***** PASSAGE TO READ *****

Old dogs...

Sep. 8th, 2018 01:23 pm
pheloniusfriar: (Default)
[personal profile] pheloniusfriar
I have been using the C programming language for startlingly close to 40 years, but I had occasion today to use three macro definition features of the C pre-processor that I have never (to my memory anyway) used before.

I wanted to automate the declaration of groups of variables I use over and over again. The variables all have different data types, a common prefix, and different suffixes, so things like "char *BOB_name;", "int BOB_count;", etc.. The problem is that if I define a substitution macro with arguments, it requires that the tag have whitespace around it, so something like "#define argh(TAG) char *TAG_name; int TAG_count" doesn't do any substitution. However, there is a feature that tells the pre-processor to concatenate the tag and whatever comes after it, and that is the "##" token:
#define argh(TAG) char *TAG ## _name; int TAG ## _count
(having the "*" right before the tag doesn't seem to be a problem). So specifying:
argh(BOB);
gives:
char *BOB_name; int BOB_count;
which is what I wanted.

*****

Using the blog entry on C pre-processor macros, decide whether each of these three statements agrees with it. Reply yes or no for each, quoting the words that settle it.
1. The writer has been using C for nearly 40 years.
2. The variables to be declared all share one data type.
3. The "##" token tells the pre-processor to join the tag to what follows it.

***** DATASET EXTRACT *****

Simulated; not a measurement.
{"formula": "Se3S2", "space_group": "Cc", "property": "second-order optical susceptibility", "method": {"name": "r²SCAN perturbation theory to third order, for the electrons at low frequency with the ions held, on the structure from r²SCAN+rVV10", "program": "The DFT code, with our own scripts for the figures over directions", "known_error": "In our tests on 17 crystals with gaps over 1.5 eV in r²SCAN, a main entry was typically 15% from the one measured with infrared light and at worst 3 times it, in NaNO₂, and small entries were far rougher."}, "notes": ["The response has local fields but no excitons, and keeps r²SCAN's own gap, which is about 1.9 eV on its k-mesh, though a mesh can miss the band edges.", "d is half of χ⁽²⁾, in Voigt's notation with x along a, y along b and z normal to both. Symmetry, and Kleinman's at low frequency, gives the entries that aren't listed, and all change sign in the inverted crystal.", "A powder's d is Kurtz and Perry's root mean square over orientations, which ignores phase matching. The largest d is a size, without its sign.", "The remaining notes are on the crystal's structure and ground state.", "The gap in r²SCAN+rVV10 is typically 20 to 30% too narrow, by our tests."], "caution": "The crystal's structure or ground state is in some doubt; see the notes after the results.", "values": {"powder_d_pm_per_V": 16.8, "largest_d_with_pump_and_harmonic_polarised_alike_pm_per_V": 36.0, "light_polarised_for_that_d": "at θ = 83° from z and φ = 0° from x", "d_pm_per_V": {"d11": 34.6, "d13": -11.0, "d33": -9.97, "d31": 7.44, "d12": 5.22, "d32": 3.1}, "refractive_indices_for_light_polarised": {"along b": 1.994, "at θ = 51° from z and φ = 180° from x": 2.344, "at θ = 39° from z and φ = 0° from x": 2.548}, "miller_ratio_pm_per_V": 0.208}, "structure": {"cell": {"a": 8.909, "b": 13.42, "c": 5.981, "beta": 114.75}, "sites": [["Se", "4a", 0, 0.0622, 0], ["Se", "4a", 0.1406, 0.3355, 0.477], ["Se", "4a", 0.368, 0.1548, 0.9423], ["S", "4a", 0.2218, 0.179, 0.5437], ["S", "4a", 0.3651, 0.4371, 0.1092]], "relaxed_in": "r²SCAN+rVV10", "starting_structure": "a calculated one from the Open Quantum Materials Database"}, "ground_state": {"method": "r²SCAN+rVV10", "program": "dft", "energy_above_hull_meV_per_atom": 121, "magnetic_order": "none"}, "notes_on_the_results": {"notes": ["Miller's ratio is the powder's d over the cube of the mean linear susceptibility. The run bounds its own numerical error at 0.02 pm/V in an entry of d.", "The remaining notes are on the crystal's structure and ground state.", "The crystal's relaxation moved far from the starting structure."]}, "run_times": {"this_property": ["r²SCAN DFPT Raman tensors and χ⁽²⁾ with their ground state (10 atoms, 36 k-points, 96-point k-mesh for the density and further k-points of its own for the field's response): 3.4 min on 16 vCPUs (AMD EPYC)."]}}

*****

OUTPUT OF THE EXERCISE:
1. Yes: "for startlingly close to 40 years"
2. No: "The variables all have different data types"
3. Yes: "tells the pre-processor to concatenate the tag and whatever comes after it, and that is the "##" token"